■ WORK TO BE COMPLETED
Retype the complete listing without any change.

══ SUPPLIED MATERIAL

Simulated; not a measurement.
{"formula": "K3Y2PaS6", "space_group": "C2/m", "property": "band gap", "method": {"name": "HSE06, without phonons or spin–orbit coupling", "program": "dft", "known_error": "In our tests HSE06 left no gap in two magnets that are measured to have one of about 1 eV or more."}, "notes": ["The calculation keeps the crystal's symmetry, so it could miss a gap that needs orbitals or charges to order, or atoms to pair.", "The remaining notes are on the crystal's structure and ground state.", "Few compounds of Pa have been made, so a missing competing phase is likelier than usual.", "A partly filled 5f shell has several states in r²SCAN, and a calculation can end in one that is up to 0.1 eV per atom above the lowest, with another gap and another ranking of the magnetic orders.", "r²SCAN puts the filled 5f levels of protactinium too high and the empty ones too low, which can close a gap.", "r²SCAN+rVV10 can give a metal moments that are too large, or that the real one lacks, and can choose the wrong order."], "caution": "The crystal's structure or ground state is in some doubt; see the notes after the results.", "structure": {"cell": {"a": 6.978, "b": 12.084, "c": 7.649, "beta": 107.7}, "sites": [["K", "2a", 0, 0, 0], ["K", "4g", 0, 0.3326, 0], ["Y", "4h", 0, 0.1667, 0.5], ["Pa", "2d", 0, 0.5, 0.5], ["S", "4i", 0.2357, 0, 0.7076], ["S", "8j", 0.236, 0.3333, 0.7074]], "relaxed_in": "r²SCAN+rVV10", "starting_structure": "a calculated one from the Alexandria database"}, "values": {"band_gap_eV": 0.0}, "ground_state": {"method": "r²SCAN+rVV10", "program": "dft", "energy_above_hull_meV_per_atom": 43, "band_gap_eV": 0.0, "band_gap_with_spin_orbit_eV": 0.0, "magnetic_order": "antiferromagnetic"}, "notes_on_the_results": {"notes": ["The remaining notes are on the crystal's structure and ground state.", "The ground state's moments on protactinium are the spins alone, without the orbital moments that spin–orbit coupling brings. The real moments on protactinium, and their order, may be quite different, or they may vanish."]}, "run_times": {"this_property": ["HSE06 single point with band energies, 2 runs (24 atoms, 30 k-points, bands at 11 k-points, spin-polarised): 87 min to 2.0 h each on 32 vCPUs (Intel Xeon).", "PBEsol+U single point, 3 runs (24 atoms, 9 k-points, spin-polarised): 26 to 62 s each on 4 vCPUs (Intel Xeon), summing to 2.1 min.", "PBEsol+U search for the lowest filling of the orbitals (24 atoms, 9 k-points, spin-polarised, light settings): 2.4 min on 4 vCPUs (Intel Xeon).", "Together these used 111 vCPU-hours."]}}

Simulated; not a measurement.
{"formula": "(H3O)SbF6", "space_group": "I2_13", "property": "effective masses", "method": {"name": "r²SCAN+rVV10 without spin–orbit coupling or phonons, as the bare bands' conductivity masses, averaged over each edge's carriers at 300 K", "program": "The DFT code and BoltzTraP2 26.3.1"}, "notes": ["The distance to the next band is the least at one k-point, among the states within 0.1 eV of the edge.", "A density-of-states mass gives the effective density of states at 300 K, and can lie under the conductivity mass where a band isn't parabolic.", "The remaining notes are on the crystal's structure and ground state.", "In a crystal of molecules, the gap in r²SCAN+rVV10 was typically 35 to 45% narrower than by G₀W₀ in our tests."], "caution": "Some of these results are doubtful; see the notes after them.", "structure": {"cell": {"a": 9.943}, "sites": [["Sb", "8a", 0.2489, 0.2489, 0.2489], ["O", "8a", -0.0059, -0.0059, -0.0059], ["H", "24c", 0.0459, 0.4465, 0.9247], ["F", "24c", 0.1032, 0.1492, 0.3144], ["F", "24c", 0.1008, 0.3576, 0.8038]], "relaxed_in": "r²SCAN+rVV10", "starting_structure": "a measured one from the Crystallography Open Database"}, "values": {"electron_mass_mₑ": 0.81, "electron_density_of_states_mass_mₑ": 0.79, "effective_density_of_conduction_states_at_300_K_per_cm3": 1.8e+19, "conduction_bottom_at": "Γ", "distance_to_the_next_conduction_band_eV": 0.93, "hole_mass_mₑ": 9.2, "hole_density_of_states_mass_mₑ": 6.3, "effective_density_of_valence_states_at_300_K_per_cm3": 4e+20, "valence_top_at": "H", "distance_to_the_next_valence_band_eV": 0.03}, "ground_state": {"method": "r²SCAN+rVV10", "program": "dft", "energy_above_hull_meV_per_atom": 0, "magnetic_order": "none"}, "notes_on_the_results": {"notes": ["The remaining notes are on the crystal's structure and ground state.", "Its volume ends 5% smaller than in the measured structure from which it began. The calculation leaves out thermal and zero-point expansion."], "on_the_method": {"known_error": "We have no test on crystals of molecules or on bands as narrow as its holes', whose masses depend strongly on the functional, and whose real carriers often hop as small polarons."}}, "run_times": {"this_property": ["r²SCAN+rVV10 single point with band energies, 5 runs (44 atoms, 3×3×3 k-mesh): from 11 s (bands at 32 k-points) to 3.5 min (bands at 320 k-points) on 16 vCPUs, summing to 7.0 min.", "BoltzTraP2, band interpolation and Boltzmann transport (44 atoms, 13 bands, 93 irreducible k-points): 4 s on 4 vCPUs (AMD EPYC).", "Together these used 1.9 vCPU-hours."]}}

════

■ OUTPUT
Simulated; not a measurement.
{"formula": "K3Y2PaS6", "space_group": "C2/m", "property": "band gap", "method": {"name": "HSE06, without phonons or spin–orbit coupling", "program": "dft", "known_error": "In our tests HSE06 left no gap in two magnets that are measured to have one of about 1 eV or more."}, "notes": ["The calculation keeps the crystal's symmetry, so it could miss a gap that needs orbitals or charges to order, or atoms to pair.", "The remaining notes are on the crystal's structure and ground state.", "Few compounds of Pa have been made, so a missing competing phase is likelier than usual.", "A partly filled 5f shell has several states in r²SCAN, and a calculation can end in one that is up to 0.1 eV per atom above the lowest, with another gap and another ranking of the magnetic orders.", "r²SCAN puts the filled 5f levels of protactinium too high and the empty ones too low, which can close a gap.", "r²SCAN+rVV10 can give a metal moments that are too large, or that the real one lacks, and can choose the wrong order."], "caution": "The crystal's structure or ground state is in some doubt; see the notes after the results.", "structure": {"cell": {"a": 6.978, "b": 12.084, "c": 7.649, "beta": 107.7}, "sites": [["K", "2a", 0, 0, 0], ["K", "4g", 0, 0.3326, 0], ["Y", "4h", 0, 0.1667, 0.5], ["Pa", "2d", 0, 0.5, 0.5], ["S", "4i", 0.2357, 0, 0.7076], ["S", "8j", 0.236, 0.3333, 0.7074]], "relaxed_in": "r²SCAN+rVV10", "starting_structure": "a calculated one from the Alexandria database"}, "values": {"band_gap_eV": 0.0}, "ground_state": {"method": "r²SCAN+rVV10", "program": "dft", "energy_above_hull_meV_per_atom": 43, "band_gap_eV": 0.0, "band_gap_with_spin_orbit_eV": 0.0, "magnetic_order": "antiferromagnetic"}, "notes_on_the_results": {"notes": ["The remaining notes are on the crystal's structure and ground state.", "The ground state's moments on protactinium are the spins alone, without the orbital moments that spin–orbit coupling brings. The real moments on protactinium, and their order, may be quite different, or they may vanish."]}, "run_times": {"this_property": ["HSE06 single point with band energies, 2 runs (24 atoms, 30 k-points, bands at 11 k-points, spin-polarised): 87 min to 2.0 h each on 32 vCPUs (Intel Xeon).", "PBEsol+U single point, 3 runs (24 atoms, 9 k-points, spin-polarised): 26 to 62 s each on 4 vCPUs (Intel Xeon), summing to 2.1 min.", "PBEsol+U search for the lowest filling of the orbitals (24 atoms, 9 k-points, spin-polarised, light settings): 2.4 min on 4 vCPUs (Intel Xeon).", "Together these used 111 vCPU-hours."]}}

Simulated; not a measurement.
{"formula": "(H3O)SbF6", "space_group": "I2_13", "property": "effective masses", "method": {"name": "r²SCAN+rVV10 without spin–orbit coupling or phonons, as the bare bands' conductivity masses, averaged over each edge's carriers at 300 K", "program": "The DFT code and BoltzTraP2 26.3.1"}, "notes": ["The distance to the next band is the least at one k-point, among the states within 0.1 eV of the edge.", "A density-of-states mass gives the effective density of states at 300 K, and can lie under the conductivity mass where a band isn't parabolic.", "The remaining notes are on the crystal's structure and ground state.", "In a crystal of molecules, the gap in r²SCAN+rVV10 was typically 35 to 45% narrower than by G₀W₀ in our tests."], "caution": "Some of these results are doubtful; see the notes after them.", "structure": {"cell": {"a": 9.943}, "sites": [["Sb", "8a", 0.2489, 0.2489, 0.2489], ["O", "8a", -0.0059, -0.0059, -0.0059], ["H", "24c", 0.0459, 0.4465, 0.9247], ["F", "24c", 0.1032, 0.1492, 0.3144], ["F", "24c", 0.1008, 0.3576, 0.8038]], "relaxed_in": "r²SCAN+rVV10", "starting_structure": "a measured one from the Crystallography Open Database"}, "values": {"electron_mass_mₑ": 0.81, "electron_density_of_states_mass_mₑ": 0.79, "effective_density_of_conduction_states_at_300_K_per_cm3": 1.8e+19, "conduction_bottom_at": "Γ", "distance_to_the_next_conduction_band_eV": 0.93, "hole_mass_mₑ": 9.2, "hole_density_of_states_mass_mₑ": 6.3, "effective_density_of_valence_states_at_300_K_per_cm3": 4e+20, "valence_top_at": "H", "distance_to_the_next_valence_band_eV": 0.03}, "ground_state": {"method": "r²SCAN+rVV10", "program": "dft", "energy_above_hull_meV_per_atom": 0, "magnetic_order": "none"}, "notes_on_the_results": {"notes": ["The remaining notes are on the crystal's structure and ground state.", "Its volume ends 5% smaller than in the measured structure from which it began. The calculation leaves out thermal and zero-point expansion."], "on_the_method": {"known_error": "We have no test on crystals of molecules or on bands as narrow as its holes', whose masses depend strongly on the functional, and whose real carriers often hop as small polarons."}}, "run_times": {"this_property": ["r²SCAN+rVV10 single point with band energies, 5 runs (44 atoms, 3×3×3 k-mesh): from 11 s (bands at 32 k-points) to 3.5 min (bands at 320 k-points) on 16 vCPUs, summing to 7.0 min.", "BoltzTraP2, band interpolation and Boltzmann transport (44 atoms, 13 bands, 93 irreducible k-points): 4 s on 4 vCPUs (AMD EPYC).", "Together these used 1.9 vCPU-hours."]}}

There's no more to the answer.